Temperature dependent dynamic restoration mechanisms in Ti-6Al-4V during isothermal deformation across α + β phase regions

Optimizing the α + β microstructure of Ti-6Al-4V alloy through thermomechanical processing is challenging due to the heterogeneity between the crystallographic differences of the two phases, and the bimodal characteristics of α. This study investigates the intricate microstructural evolution and formation of equiaxed α and β phases during isothermal compression of Ti-6Al-4V alloy across near-α (850 °C), α + β (900 and 925 °C), and near-β (950 °C) temperature regimes. Through systematic analysis, the dominant dynamic restoration mechanisms at varying deformation temperatures and strain levels were comprehensively analyzed.

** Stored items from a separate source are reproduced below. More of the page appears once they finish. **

First-principles data

Compound, Space group, Case, Method, Remark, Result, observed
SrYPb6, Fm-3m, "Pb-site Ga, 1 in 24", DFT-r2SCAN, -, unit-cell parameter a 9.817 Å; average distance from the dopant site to its 12 nearest neighbors 3.410 Å; relative variation of the volume per atom -1.105 %, -
ScHf2Pt9, P4/mmm, "Hf-site W, 1 in 8", DFT-r2SCAN, -, unit-cell parameter a 3.996 Å; unit cell dimension c 11.96 Å; average distance from the dopant site to its 12 nearest neighbors 2.773 Å; relative variation of the volume per atom -0.321 %, -
La2IrAu3Ga4, C222, "Au-site Ag (5-fold site), 1 in 9", DFT-PBEsol, -, unit-cell parameter a 6.137 Å; b-axis lattice constant 6.135 Å; unit cell dimension c 10.52 Å; average distance from the dopant site to its 5 nearest neighbors 2.576 Å; relative variation of the volume per atom 0.079 %, -
AgBiF4, I4_1md, "Bi-site Pb, 1 in 4", DFT-r2SCAN, -, unit-cell parameter a 7.608 Å; unit cell dimension c 7.436 Å; average distance from the dopant site to its 6 nearest neighbors 2.452 Å; relative variation of the volume per atom -2.032 %, -
YbPt3, Pm-3m, "Pt-site Fe, 1 in 24", DFT-PBEsol, -, unit-cell parameter a 4.035 Å; average distance from the dopant site to its 12 nearest neighbors 2.825 Å; relative variation of the volume per atom -0.261 %, -
CaZn7O8, P3m1, "Hg substituting for Zn (site 3 of 3), 14.3% Hg", DFT-r2SCAN, -, unit-cell parameter a 6.737 Å; unit cell dimension c 5.296 Å; average distance from the dopant site to its 4 nearest neighbors 2.259 Å; relative variation of the volume per atom 4.981 %, -
MgScAu2, -, "(110) slab, about 9 Å thick", DFT-PBEsol, -, unit-cell parameter a 4.670 Å; b-axis lattice constant 6.604 Å; average nearest-neighbor distance 2.800 Å; thickness between the outermost atoms 7.037 Å, -
Cs2LiIrBr6, P-3m1, "Br-site Se, 1 in 18", DFT-HSE06, -, unit-cell parameter a 7.677 Å; unit cell dimension c 6.537 Å; average distance from the dopant site to its 2 nearest neighbors 2.524 Å; relative variation of the volume per atom 0.225 %, -
Pb7S6Se, R-3, -, DFT-HSE06, -, unit-cell parameter a 11.22 Å; unit cell dimension c 10.40 Å, -
Sc4Rh2CoZn, R-3m, "La substituting for Sc (next to 1 Co, 4 Rh, 6 Sc and 3 Zn), 1 in 16", DFT-r2SCAN, -, unit-cell parameter a 4.581 Å; unit cell dimension c 22.51 Å; average distance from the dopant site to its 14 nearest neighbors 3.111 Å; relative variation of the volume per atom 2.633 %, -
α-Ti3C2Si, -, "Ti-site Nb (3-fold site), 1 in 24", DFT-r2SCAN, -, unit-cell parameter a 3.069 Å; unit cell dimension c 17.71 Å; average distance from the dopant site to its 3 nearest neighbors 2.138 Å; relative variation of the volume per atom 0.267 %, -
Sr4PbS5, I4/mmm, "S-site O (next to 6 Sr), 1 in 25", DFT-r2SCAN, -, unit-cell parameter a 4.241 Å; unit cell dimension c 30.01 Å; average distance from the dopant site to its 6 nearest neighbors 2.823 Å; relative variation of the volume per atom -1.530 %, -
Zr2Ti2GeSi, P4mm, "Si-site Al, 1 in 4", DFT-r2SCAN, -, unit-cell parameter a 3.827 Å; unit cell dimension c 7.398 Å; average distance from the dopant site to its 9 nearest neighbors 2.789 Å; relative variation of the volume per atom 1.050 %, -
ZrSiO4, C2/c, -, DFT-r2SCAN, -, unit-cell parameter a 6.706 Å; b-axis lattice constant 10.53 Å; unit cell dimension c 4.742 Å; volumetric mass density 5.143 g/cm³; average nearest-neighbor distance 1.734 Å; average nearest-neighbor distance around Zr (CN = 8) 2.211 Å, ZrSiO4 (phase not stated): density = 4.7 g/cm³
cubic CaSiO3 perovskite, Pm-3m, "Y substituting for Ca, 12.5% Y", DFT-r2SCAN, doubtful: the cell's symmetry or starting geometry may have kept it from a lower structure, unit-cell parameter a 3.590 Å; average distance from the dopant site to its 12 nearest neighbors 2.514 Å; relative variation of the volume per atom 1.651 %, -
Zr5TaAsN5, P1, middle pair, DFT-r2SCAN, -, unit-cell parameter a 6.525 Å; b-axis lattice constant 6.570 Å; unit cell dimension c 8.625 Å; d_min(As–As) 3.151 Å, -
PdGeBi, C2/m, -, DFT-r2SCAN, -, "unit-cell parameter a 8.784 Å; b-axis lattice constant 4.004 Å; unit cell dimension c 7.699 Å; volumetric mass density 9.594 g/cm³; average nearest-neighbor distance 2.625 Å; ∠(a, c) of the conventional cell 97.20 °", -
MgAg2InF7 weberite, -, "In-site Al, 1 in 4", DFT-r2SCAN, -, unit-cell parameter a 7.394 Å; b-axis lattice constant 10.43 Å; unit cell dimension c 7.771 Å; average distance from the dopant site to its 6 nearest neighbors 1.816 Å; relative variation of the volume per atom -2.829 %, -
MoCr, -, "(010) slab, about 11 Å thick ({110} on the underlying cubic axes)", DFT-PBEsol, -, unit-cell parameter a 3.006 Å; b-axis lattice constant 4.172 Å; average nearest-neighbor distance 2.507 Å; thickness between the outermost atoms 8.579 Å, -
Rb2LiCdF6, Fm-3m, "Li-site Na, 1 in 4", DFT-r2SCAN, -, unit-cell parameter a 8.478 Å; average distance from the dopant site to its 6 nearest neighbors 2.166 Å; relative variation of the volume per atom 2.986 %, -
ordered AlP0.8Sb0.2, I-4, -, DFT-r2SCAN, -, unit-cell parameter a 8.865 Å; unit cell dimension c 5.614 Å, -
CaLa2Ir, R3m, "La-site Zr (site 1 of 2), 1 in 14", DFT-PBEsol, -, unit-cell parameter a 4.141 Å; unit cell dimension c 28.19 Å; average distance from the dopant site to its 3 nearest neighbors 2.613 Å; relative variation of the volume per atom -1.950 %, -
ScAgCr2O8, I-4m2, -, DFT-r2SCAN, -, unit-cell parameter a 6.974 Å; unit cell dimension c 6.085 Å, -
CrB-type LaGa, -, -, DFT-r2SCAN, -, unit-cell parameter a 4.599 Å; b-axis lattice constant 11.48 Å; unit cell dimension c 4.250 Å; volumetric mass density 6.174 g/cm³; average nearest-neighbor distance 2.931 Å; minimum atomic pair distance r_min 2.626 Å, a = 4.493 Å (on the paper's own axes)
PdZn5, Amm2, -, DFT-r2SCAN, -, unit-cell parameter a 4.272 Å; b-axis lattice constant 2.785 Å; unit cell dimension c 14.20 Å; volumetric mass density 8.520 g/cm³; average nearest-neighbor distance 2.651 Å; minimum atomic pair distance r_min 2.642 Å, -
MnFePd2Ni4, P4/mmm, "Cu substituting for Pd (next to 4 Fe and 8 Ni), under +0.5% of biaxial strain in the (001) plane, 25% Cu", DFT-PBEsol, -, unit-cell parameter a 3.660 Å; unit cell dimension c 7.027 Å; average distance from the dopant site to its 12 nearest neighbors 2.509 Å; relative variation of the volume per atom -1.840 %, -
Y6SbTe3S2, C2/m, -, DFT-r2SCAN, -, unit-cell parameter a 7.252 Å; b-axis lattice constant 12.54 Å; unit cell dimension c 7.435 Å, -
TaNi3, Fmmm, -, DFT-r2SCAN, -, unit-cell parameter a 5.090 Å; b-axis lattice constant 5.092 Å; unit cell dimension c 7.429 Å; volumetric mass density 12.32 g/cm³; average nearest-neighbor distance 2.545 Å; average nearest-neighbor distance around Ta (CN = 12) 2.573 Å, -
CaSc4Zn5, P4/mmm, -, DFT-r2SCAN, -, unit-cell parameter a 3.383 Å; unit cell dimension c 16.99 Å; volumetric mass density 4.669 g/cm³; average nearest-neighbor distance 2.900 Å; minimum atomic pair distance r_min 2.839 Å, -
ScCuGa, Pnma, -, DFT-r2SCAN, -, unit-cell parameter a 6.516 Å; b-axis lattice constant 4.186 Å; unit cell dimension c 7.221 Å; volumetric mass density 6.011 g/cm³; average nearest-neighbor distance 2.571 Å; average nearest-neighbor distance around Cu (CN = 10) 2.759 Å, -
iron trigallide, P4_2/mnm, "Ga-site Pb (2-fold site), 4.17% Pb", DFT-r2SCAN, doubtful, unit-cell parameter a 6.252 Å; unit cell dimension c 6.506 Å; average distance from the dopant site to its 2 nearest neighbors 2.482 Å; relative variation of the volume per atom 2.344 %, -
Mo2WPt6Cu3, Cmmm, -, DFT-r2SCAN, -, unit-cell parameter a 3.915 Å; b-axis lattice constant 11.72 Å; unit cell dimension c 7.482 Å; volumetric mass density 16.80 g/cm³; average nearest-neighbor distance 2.686 Å; average nearest-neighbor distance around Cu (CN = 12) 2.703 Å, -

The findings reveal that deformation temperature and strain level significantly influence restoration mechanisms: α grain dynamic recrystallization (DRX) dominates flow softening at near-α, while dynamic phase transformation (DPT) occurs up to a critical strain, and the β grain undergoes a transition from dominant dynamic recovery (DRV) and coarsening to continuous DRX (CDRX), promoting grain refinement and reducing flow softening at near-β. In α+β regions, restoration mechanisms depend on proximity to near-α or near-β conditions, with slip system activation playing a key role in dislocation movement and reverse DPT. These findings provide new insights into the interplay of DPT, DRX, and DRV, as well as the influence of temperature and strain on phase stability and slip system activation, offering a framework for designing thermomechanical processing parameters to achieve tailored microstructures and enhanced mechanical properties in Ti-6Al-4V.